Draco and Dumbledore

juli17 at aol.com juli17 at aol.com
Sun Oct 22 06:38:02 UTC 2006


No: HPFGUIDX 160143

 
Alla:

Not that I think that Dumbledore has a right to put less  weight in 
protecting the lifes of innocent students than somebody's who did  
such idiotic thing as taking UV  IMO or somebody who is running  
around trying to kill him, but we do not even know for sure that  
Dumbledore knows that Snape and Malfoy are vital for destroying  
Voldemort.

They will be somehow, I am pretty sure of that ,but JKR  
knows that, Dumbledore does not IMO ( unless you are buying 
Dumbledore  making long complicated plans with Snape well in advance, 
which I do not  buy).
 
 


Julie:
I believe Dumbledore DOES know Snape is vital to destroying
Voldemort, and also to keeping Hogwarts safe for the students
during the year.
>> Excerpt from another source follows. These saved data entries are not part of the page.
Relaxed structures from a DFT study of B on Si's site next to C on N's site in Si3N4 (P63/m)

They can include metastable forms, forms that only their symmetry keeps from distorting, and reference structures, such as a clean host or a free molecule. Many lattices were held, and may come from another functional. Learned potentials proposed many of the starting structures, and made any amorphous part.

A supercell with the defect (1 B, 1 C, 47 N and 35 Si atoms, charge +2), relaxed in r2SCAN:
84
Lattice="3.8027 -6.5865 -5.8122 3.8027 6.5865 -5.8122 7.6055 0 5.8122" pbc="T T T"
N 9.842 -0.083 -9.428
N 6.599 2.178 -9.415
Si 9.875 -1.082 -8.055
N 8.559 -2.175 -7.988
Si 5.39 -1.529 -7.994
Si 7.391 2.672 -7.945
N 10.031 -0.217 -6.585
Si 9.84 1.53 -6.554
Si 7.79 -2.677 -6.516
N 6.212 -1.986 -6.526
Si 5.167 1.11 -6.529
N 6.587 2.133 -6.499
N 11.416 -2.196 -5.236
N 5.176 -4.558 -5.093
Si 3.58 -3.902 -5.074
N 8.613 -2.154 -5.083
Si 5.391 -1.554 -5.052
Si 12.993 -1.496 -5.129
Si 10.025 -1.157 -5.113
N 5.122 0.149 -5.101
N 12.823 0.221 -5.1
N 9.02 1.942 -5.092
N 4.798 4.403 -5.076
N 3.808 -2.206 -5.04
Si 7.394 2.445 -5.017
Si 6.107 5.539 -5.02
C 7.257 4.217 -4.258
N 7.609 -4.367 -3.654
N 10.402 -4.389 -3.662
N 13.803 -1.981 -3.669
N 10.031 -0.215 -3.65
Si 5.989 -4.958 -3.628
Si 7.813 -2.638 -3.617
N 6.215 -1.964 -3.56
N 2.398 -0.218 -3.614
Si 5.1 1.044 -3.628
Si 12.813 1.148 -3.622
Si 9.86 1.505 -3.641
N 6.628 1.799 -3.625
N 3.792 2.174 -3.633
N 11.431 2.202 -3.638
Si 3.96 3.882 -3.632
N 7.287 4.246 -2.917
Si 7.372 2.478 -2.251
Si 9.731 5.367 -2.277
Si 11.2 -3.905 -2.188
N 8.628 -2.163 -2.175
N 11.407 -2.198 -2.199
Si 10.034 -1.155 -2.186
N 12.824 0.193 -2.183
N 9.016 2.006 -2.194
N 5.197 -4.536 -2.15
Si 5.398 -1.515 -2.062
Si 2.446 -1.148 -2.146
N 5.094 0.171 -2.141
N 3.804 -2.208 -2.007
N 6.586 2.168 -0.764
N 10.087 4.663 -0.793
Si 8.984 -5.375 -0.706
N 7.604 -4.359 -0.738
N 10.4 -4.407 -0.729
Si 7.84 -2.643 -0.711
N 2.383 -0.2 -0.688
N 10.003 -0.205 -0.734
Si 5.158 1.141 -0.734
Si 2.202 1.543 -0.716
Si 9.824 1.51 -0.729
N 3.802 2.191 -0.699
N 11.414 2.179 -0.731
Si 11.665 3.863 -0.739
N 6.305 -1.803 -0.577
N 8.724 -2.222 0.704
B 5.997 -1.122 0.698
Si 10.071 -1.145 0.727
N 5.293 0.162 0.727
N 8.986 1.968 0.715
Si 7.411 2.674 0.69
N 6.421 -1.743 2.017
Si 7.916 -2.695 2.13
Si 5.185 1.209 2.134
Si 9.801 1.505 2.182
N 8.644 -2.181 3.629
N 5.218 0.272 3.615
N 8.973 1.957 3.633

A supercell with the defect (1 B, 1 C, 47 N and 35 Si atoms, charge +2), relaxed in HSE06:
84
Lattice="3.8027 -6.5865 -5.8122 3.8027 6.5865 -5.8122 7.6055 0 5.8122" pbc="T T T"
N 9.845 -0.083 -9.427
N 6.596 2.181 -9.415
Si 9.871 -1.084 -8.057
N 8.554 -2.173 -7.989
Si 5.39 -1.529 -7.994
Si 7.389 2.673 -7.946
N 10.031 -0.219 -6.588
Si 9.839 1.528 -6.554
Si 7.789 -2.678 -6.516
N 6.211 -1.986 -6.526
Si 5.164 1.109 -6.53
N 6.583 2.134 -6.5
N 11.416 -2.194 -5.239
N 5.174 -4.559 -5.091
Si 3.578 -3.9 -5.074
N 8.614 -2.155 -5.083
Si 5.392 -1.556 -5.051
Si 12.992 -1.495 -5.13
Si 10.026 -1.157 -5.115
N 5.121 0.148 -5.1
N 12.823 0.223 -5.1
N 9.017 1.939 -5.092
N 4.796 4.401 -5.075
N 3.81 -2.205 -5.037
Si 7.389 2.44 -5.017
Si 6.102 5.539 -5.018
C 7.247 4.212 -4.251
N 7.61 -4.367 -3.653
N 10.403 -4.385 -3.664
N 13.801 -1.981 -3.67
N 10.031 -0.215 -3.652
Si 5.989 -4.956 -3.626
Si 7.814 -2.64 -3.617
N 6.216 -1.965 -3.559
N 2.4 -0.217 -3.615
Si 5.096 1.041 -3.627
Si 12.811 1.148 -3.622
Si 9.858 1.504 -3.641
N 6.625 1.795 -3.626
N 3.79 2.174 -3.632
N 11.429 2.203 -3.638
Si 3.958 3.882 -3.633
N 7.274 4.238 -2.923
Si 7.369 2.474 -2.254
Si 9.753 5.376 -2.277
Si 11.2 -3.903 -2.188
N 8.63 -2.164 -2.174
N 11.408 -2.196 -2.199
Si 10.036 -1.154 -2.187
N 12.823 0.193 -2.183
N 9.012 2.002 -2.194
N 5.194 -4.538 -2.149
Si 5.4 -1.516 -2.061
Si 2.448 -1.146 -2.146
N 5.095 0.17 -2.14
N 3.805 -2.208 -2.005
N 6.585 2.171 -0.765
N 10.087 4.663 -0.795
Si 8.985 -5.372 -0.706
N 7.603 -4.359 -0.738
N 10.399 -4.403 -0.729
Si 7.841 -2.642 -0.71
N 2.383 -0.2 -0.687
N 10.005 -0.204 -0.735
Si 5.159 1.141 -0.733
Si 2.201 1.544 -0.715
Si 9.823 1.51 -0.729
N 3.802 2.19 -0.697
N 11.413 2.18 -0.731
Si 11.665 3.864 -0.736
N 6.309 -1.8 -0.574
N 8.727 -2.221 0.704
B 6.003 -1.118 0.698
Si 10.074 -1.143 0.726
N 5.299 0.163 0.727
N 8.985 1.968 0.715
Si 7.41 2.676 0.688
N 6.426 -1.739 2.015
Si 7.919 -2.695 2.129
Si 5.189 1.211 2.133
Si 9.8 1.506 2.183
N 8.64 -2.174 3.631
N 5.231 0.276 3.615
N 8.972 1.957 3.635

A supercell with the defect (1 B, 1 C, 47 N and 35 Si atoms, charge +2), relaxed in PBEsol:
84
Lattice="3.8027 -6.5865 -5.8122 3.8027 6.5865 -5.8122 7.6055 0 5.8122" pbc="T T T"
N 6.214 -1.991 -9.48
N 9.851 -0.068 -9.426
N 6.584 2.174 -9.416
Si 9.901 -1.067 -8.05
Si 5.399 -1.546 -7.994
Si 7.371 2.675 -7.947
N 10.039 -0.202 -6.578
Si 9.832 1.544 -6.552
Si 7.814 -2.681 -6.517
N 6.228 -1.997 -6.528
Si 5.161 1.099 -6.528
N 6.572 2.138 -6.499
N 11.413 -2.2 -5.24
N 5.166 -4.545 -5.095
Si 3.559 -3.903 -5.077
N 8.63 -2.152 -5.082
Si 5.402 -1.573 -5.053
Si 13 -1.517 -5.128
Si 10.036 -1.144 -5.109
N 5.124 0.134 -5.1
N 12.814 0.203 -5.098
N 9.009 1.955 -5.091
N 4.825 4.409 -5.078
N 3.809 -2.207 -5.041
Si 7.38 2.468 -5.017
Si 6.137 5.554 -5.022
C 7.279 4.234 -4.254
N 7.61 -4.368 -3.657
N 10.387 -4.405 -3.66
Si 5.982 -4.937 -3.628
Si 7.83 -2.644 -3.617
N 6.224 -1.982 -3.56
N 2.408 -0.201 -3.617
N 10.034 -0.202 -3.647
Si 5.091 1.033 -3.628
Si 12.8 1.134 -3.623
Si 9.851 1.52 -3.639
N 6.612 1.82 -3.623
N 3.797 2.177 -3.634
N 11.429 2.202 -3.637
Si 3.986 3.883 -3.633
N 7.329 4.272 -2.906
Si 9.667 5.31 -2.287
Si 11.184 -3.909 -2.188
N 8.642 -2.162 -2.173
N 11.409 -2.201 -2.203
Si 10.044 -1.144 -2.184
N 12.821 0.179 -2.182
N 9.01 2.025 -2.192
Si 7.361 2.495 -2.244
N 4.791 4.407 -2.176
N 5.186 -4.521 -2.148
Si 5.406 -1.537 -2.064
Si 2.455 -1.131 -2.149
N 5.093 0.154 -2.144
N 3.802 -2.207 -2.002
N 6.574 2.16 -0.759
N 10.086 4.641 -0.792
Si 8.969 -5.397 -0.708
N 7.603 -4.36 -0.739
N 10.385 -4.42 -0.732
Si 7.851 -2.646 -0.711
N 2.393 -0.182 -0.692
N 10.008 -0.19 -0.735
Si 5.15 1.121 -0.733
Si 9.821 1.527 -0.728
Si 2.197 1.561 -0.717
N 3.806 2.19 -0.699
N 11.417 2.181 -0.729
Si 11.682 3.866 -0.742
N 6.309 -1.817 -0.577
N 8.738 -2.218 0.703
B 5.989 -1.149 0.697
Si 10.082 -1.129 0.726
N 5.276 0.132 0.726
N 8.98 1.982 0.716
Si 7.394 2.671 0.694
N 6.413 -1.767 2.007
Si 7.926 -2.695 2.13
Si 5.171 1.184 2.134
Si 9.799 1.524 2.181
N 8.655 -2.172 3.625
N 5.189 0.244 3.615
N 8.967 1.971 3.632

A supercell with the defect (1 B, 1 C, 47 N and 35 Si atoms, charge +2), relaxed in RPBE:
84
Lattice="3.8027 -6.5865 -5.8122 3.8027 6.5865 -5.8122 7.6055 0 5.8122" pbc="T T T"
N 6.212 -1.987 -9.481
N 9.842 -0.07 -9.426
N 6.591 2.171 -9.416
Si 9.897 -1.068 -8.05
N 8.589 -2.176 -7.989
Si 5.398 -1.542 -7.994
Si 7.375 2.674 -7.946
N 10.036 -0.203 -6.578
Si 9.834 1.543 -6.552
Si 7.81 -2.679 -6.517
N 6.227 -1.991 -6.529
Si 5.165 1.101 -6.528
N 6.578 2.136 -6.497
N 11.412 -2.2 -5.242
N 5.167 -4.549 -5.096
Si 3.563 -3.904 -5.077
N 8.624 -2.147 -5.082
Si 5.401 -1.569 -5.053
Si 12.997 -1.515 -5.129
Si 10.033 -1.145 -5.109
N 5.126 0.137 -5.1
N 12.82 0.205 -5.099
N 9.015 1.959 -5.091
N 4.817 4.412 -5.08
N 3.809 -2.207 -5.041
Si 7.386 2.466 -5.016
Si 6.131 5.552 -5.02
C 7.279 4.233 -4.256
N 7.61 -4.368 -3.657
Si 5.982 -4.94 -3.628
Si 7.827 -2.642 -3.617
N 6.223 -1.975 -3.56
N 2.404 -0.204 -3.616
N 10.03 -0.203 -3.648
Si 5.095 1.035 -3.628
Si 12.806 1.135 -3.623
Si 9.854 1.519 -3.639
N 6.623 1.809 -3.622
N 3.799 2.178 -3.634
N 11.432 2.202 -3.636
Si 3.981 3.886 -3.633
N 7.339 4.274 -2.9
Si 9.656 5.308 -2.29
Si 11.187 -3.911 -2.189
N 8.637 -2.159 -2.174
N 11.408 -2.201 -2.204
Si 10.041 -1.145 -2.185
N 12.828 0.182 -2.182
N 9.015 2.025 -2.191
Si 7.367 2.492 -2.244
N 5.189 -4.524 -2.148
Si 5.405 -1.533 -2.063
Si 2.454 -1.134 -2.148
N 5.094 0.157 -2.144
N 3.803 -2.207 -1.996
N 6.578 2.158 -0.76
N 10.079 4.641 -0.795
Si 8.973 -5.397 -0.709
N 7.605 -4.36 -0.739
N 10.39 -4.424 -0.733
Si 7.85 -2.645 -0.711
N 2.39 -0.185 -0.69
N 10.003 -0.193 -0.734
Si 5.151 1.124 -0.733
Si 9.822 1.524 -0.727
Si 2.198 1.557 -0.717
N 3.806 2.191 -0.7
N 11.418 2.181 -0.729
Si 11.675 3.868 -0.744
N 6.308 -1.816 -0.578
N 8.736 -2.218 0.704
B 5.99 -1.145 0.696
Si 10.08 -1.132 0.727
N 5.271 0.134 0.726
N 8.98 1.976 0.717
Si 7.396 2.669 0.694
N 6.411 -1.767 2.008
Si 7.923 -2.693 2.131
Si 5.172 1.186 2.134
Si 9.801 1.52 2.182
N 6.588 2.178 2.152
N 8.652 -2.17 3.626
N 5.184 0.243 3.615
N 8.967 1.965 3.632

I believe he thinks (rightly) that Snape will also
be more valuable to the cause against Voldemort from here on,  able
to infiltrate from the inside, and to help Harry if not  defeat Voldemort,
than at least get into a *position* to defeat Voldemort. Little is  more
valuable than a spy right in the midst of an enemy after all. That's
all part of the reason Dumbledore chose Snape's life over his  own
(if his "Severus, please..." was a plea for Snape to save himself
rather than dying from not fulfilling the UV, as I think it  was).
 
As for Draco, that's a little touchier. But Draco is a Malfoy, from a
leading Slytherin family, thus he would have a lot of sway  among
the other Slytherin students. He's the most likely candidate within
that house to facilitate a reconciliation between the houses  (something
JKR has implied is coming). I don't see why Dumbledore couldn't 
easily figure that out, and realize that turning Draco might just be
what unites Hogwarts in the fight against Voldemort. Add that to  his
concern for *any* student, then Dumbledore has both personal and
strategic reasons for protecting Draco. 
 
At the very least, that Dumbledore is aware of both Snape and 
even Draco's potentially vital importance to defeating Voldemort is  
as reasonable a conclusion from canon as that he was unaware of
how vital they each could be in their individual ways. Even more
reasonable if you consider Dumbledore to be the very wise and
war-experienced wizard he is supposed to be. (Funny how that
works ;-)
 
I also agree with Carol that Dumbledore DID protect Hogwarts and
its students. Snape stopped Draco from trying making any more
attempts on Dumbledore's life using indirect methods, which are 
the kind that end up getting others killed. And Dumbledore had
Order members staged to intercept the DEs *even* while he 
considered the possibility of DEs infiltrating Hogwarts to be 
nearly nil. He didn't take any chances with his students lives
that night, and those DEs did NOT get access to the students, 
except those from DA who *deliberately* joined the fight. At no
time--after Draco's early indirect attempts--was an innocent 
student in serious danger. Meaning Dumbledore did NOT put 
more weight on protecting Draco and Snape over the students. 
He did his very best to protect them all, and he succeeded.
 
Julie, very sorry that Alla, Sherry and others have lost their 
faith in Dumbledore, but seeing no convincing canon evidence
yet that requires losing that faith.